The Fort Worth City Council began, again, to wrestle with the bear that is the pension fund at its Aug. 7 meeting.
The City of Fort Worth’s pension fund is on a path to insolvency with a liability of about $1.6 billion. There are many reasons for this, but the bottom line is that the plan needs to be fixed.
City Manager David Cooke presented the council at its work session with the first steps toward resolving the dilemma.
“If we don’t do anything, this fund runs out of money at some point in the future,” Cooke told the council.
“We have a duty to our employees and our citizens to fix this here in Fort Worth,” Mayor Betsy Price said. That would avoid possible action by the Legislature.
Price and the council have made progress over the past several years by increasing city contributions and changing the benefit structure for new employees and current employees from that point forward.
These changes, however, have not been enough to pay for the benefits accrued prior to those changes.
Price noted that had changes not been made, the liability would currently be more than $3 billion.
The problem is that benefits given over the years were not sufficiently funded by contributions to the fund and the fund has not met the projected returns on its investments.
A Pension Review Committee has studied the situation for two-and-a-half years. Although no consensus was reached by the committee, Cooke made a recommendation to put the plan on a track to sustainability.
The recommendation includes additional contributions from city taxpayers, increased contributions from employee, changes to eligibility, such as establishing a minimum retirement age, and changes to employees’s and retirees’s cost-of-living adjustments (COLAs). The proposal would amount to putting about $48 million more per year into the pension fund above the current approximately $90 million being put into it.
The approximate $48 million annually is equal to about 10.5 percent of the city’s payroll per year. Cooke recommended an increase of 3 percent in city contributions, an increase of 2.3 percent in employee contributions, and a 5.2 percent decrease in benefits and eligibility.
As the discussions continue, these are some considerations:
– General employees prefer different amounts of contributions for time in service, with employees hired before the previous changes paying more into the fund.
– Police and fire personnel prefer blended contribution rates no matter the time in service.
– Police want to maintain the 25 years-and-out retirement provision and contributions to a level to preserve benefits.
– The city is considering increasing its contribution level to 3 percent.
– COLA changes have to be part of the solution, and retirees want to preserve the COLA.
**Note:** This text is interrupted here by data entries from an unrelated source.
Computed values

FeMoSi2 (001) in P21, 4.7 Å thick film by GGA-PBE → density of states within about 0.2 eV of the Fermi energy 0.866 states/eV per atom, spin polarization near the Fermi level -32.74 %, largest local spin magnetic moment μ_spin 1.861 μB
NbTiO4 in Cm by rSCAN (remark: doubtful) → density of states within about 0.4 eV of the Fermi energy 0.377 states/eV per atom
PtCu2 in P21/m, (010) surface, 6.8 Å film by GGA-PBEsol → specific surface energy 2.1 J/m²
Ru2Rh3Co3 in P3m1 by PET-OMat-S (machine-learned potential) → ΔEf 0.1 eV per atom
Y7TiN8 in Cm, distant dopant pair by CHGNet 0.3.0 (machine-learned potential) → E_int of the pair (< 0 for attraction) -0.029 eV
In2GaAl3P6 in P31m by GGA-PBE → ΔEf -0.4 eV per atom
TaZrTe2S2 in P2/m by LDA (remark: doubtful: it includes the strain energy of another functional's geometry) → mixing energy relative to TaZrS4 and TaZrTe4 in the P2/m structure 16.13 meV atom⁻¹
GaSe (gallium monoselenide) in P63/mmc by r²SCAN → calculated bandgap energy 0.0 eV [measured: GaSe (layered): band gap = 2.05 eV]
PbTiO3 (lead(II) titanate) in Cmm2, Cl-on-O substitution (2-fold site), (110)-oriented, in-plane biaxial strain of -2.4%, 1 of 24 sites doped by GGA-PBE (remark: doubtful) → total spin moment per cell 0.100 μB, largest local spin magnetic moment μ_spin 0.011 μB
W3MoSi8 (010) in Immm, 7.9 Å thick film by r²SCAN (remark: doubtful: it includes the strain energy of another functional's geometry) → specific surface energy 2.5 J/m²
InAlGa2S6 (010) in Cm, 7.4 Å thick film by GGA-PBEsol → ionisation energy 5.4 eV
Zn15P2S13 in P1, two solute atoms near each other by MACE-MPA-0 (machine-learned potential) → E_int of the pair (< 0 for attraction) 0.317 eV
D019 trititanium aluminide (0001), 4.6 Å thick film by HSE → calculated bandgap energy 0.0 eV [measured: bulk Ti3Al (P63/mmc): band gap = 0 eV (metallic, no gap)]
TaWCN in Pmm2 by GGA-PBE → ΔEf -0.5 eV per atom
CoNiCu in P3m1 by PET-OMat-S (machine-learned potential) → lowest zone-centre optic mode frequency (negative when imaginary) 108.3 1/cm
HfZrS3Se in P3m1, neutral Hf vacancy defect (next to 6 S), 36-atom supercell, referenced to the pure elements by LDA (remark: doubtful: it includes the strain energy of another functional's geometry) → formation energy 7.5 eV
SmOCl in P4/nmm, neutral O vacancy, 24-atom cell, from the pure elements by MACE-MPA-0 (machine-learned potential) → formation energy 6.8 eV
LaPd2Ge2 in I4/mmm, (100) surface, 4.3 Å film by GGA-PBEsol → electron work function 4.1 eV
rock salt indium mononitride (001), 7.0 Å thick film by rev-vdW-DF2 → density of states within about 0.2 eV of the Fermi energy 0.129 states/eV per atom
PtSeTe (11-20) in P3m1, 5.9 Å thick film by PET-OMAD-S (machine-learned potential) → specific surface energy 0.8 J/m²
ZnCd4HgS6 in Pm by MACE-MPA-0+D3(BJ) (machine-learned potential) → G_Hill 15.05 GPa, Young's modulus (Voigt–Reuss–Hill average) 41.62 GPa, highest zone-center phonon frequency of the computed cell 305.0 1/cm, mixing energy relative to Cd5HgS6 and Zn5HgS6 in the Pm structure 6.346 meV atom⁻¹, ν_VRH 0.383, polycrystalline longitudinal sound velocity 3.918 km s⁻¹
CdSnSbBi in R3m, (11-20) surface, 9.4 Å film by PBE+D3(BJ) → calculated bandgap energy 0.0 eV
Ru2CoSn (110) in Fm-3m, 6.5 Å thick film by r²SCAN → magnetization M 1.0 μB/atom
Pb2SSe in P4/nmm, (100) surface, 6.4 Å film by GLLB-SC → calculated bandgap energy 1.3 eV [measured: bulk PbS0.5Se0.5 (alloy, Fm-3m): band gap = 0.33 eV (300 K)]
R8 germanium by LDA → density of states within about 0.2 eV of the Fermi energy 0.140 states/eV per atom
GeBiSbTe4 in R3m by rVV10 → volume per atom 33 Å³/atom
Ge2S3Se, Cl-on-S substitution (site 2 of 3) in a sheet, 1/18 substitution by LDA (remark: doubtful) → electron work function 5.9 eV
SrTiTe3 in P63/mmc by GGA-PBE → density of states within about 0.4 eV of the Fermi energy 0.521 states/eV per atom
GeBi2Te4 in R-3m, sheet, 1 layer by r2SCAN+rVV10 → electron band mass 0.11 mₑ
Sc3AlN4 in R-3m by WC → calculated ε(lowest unoccupied) − ε(highest occupied) 0.157 eV
Ge4Te3Se, ultrathin sheet by GGA-PBE → ΔE_mix vs. isostructural 2D GeSe and 2D GeTe 5.914 meV atom⁻¹
B20 manganese monogermanide (001), 4.8 Å thick film by LDA → magnetization M 1.3 μB/atom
Computed values

| crystal | space group | system | functional | largest atomic magnetic moment from PBEsol+U+V [Bohr magnetons] |
|---|---|---|---|---|
| O4-LCO | - | element: Co | PBEsol+U+V (U and V by linear response) | 0.00 |
| Ag2MnZrS4 | No. 6 | element: Mn | PBEsol+U+V (U and V by linear response) | 4.37 |
| zinc-blende cobalt(II) oxide | - | element: Co | PBEsol+U+V (U and V by linear response) | 2.44 |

Discussions will continue during city council budget workshop sessions before the council is expected to take action on Sept. 18. In November, city employees are expected to vote on the plan. If approved, the changes will be implemented from January through May of 2019.
“The solution we support will most likely be the most emotional and the most important decision that the members of this council will face, possibly during their term in office,” Price said.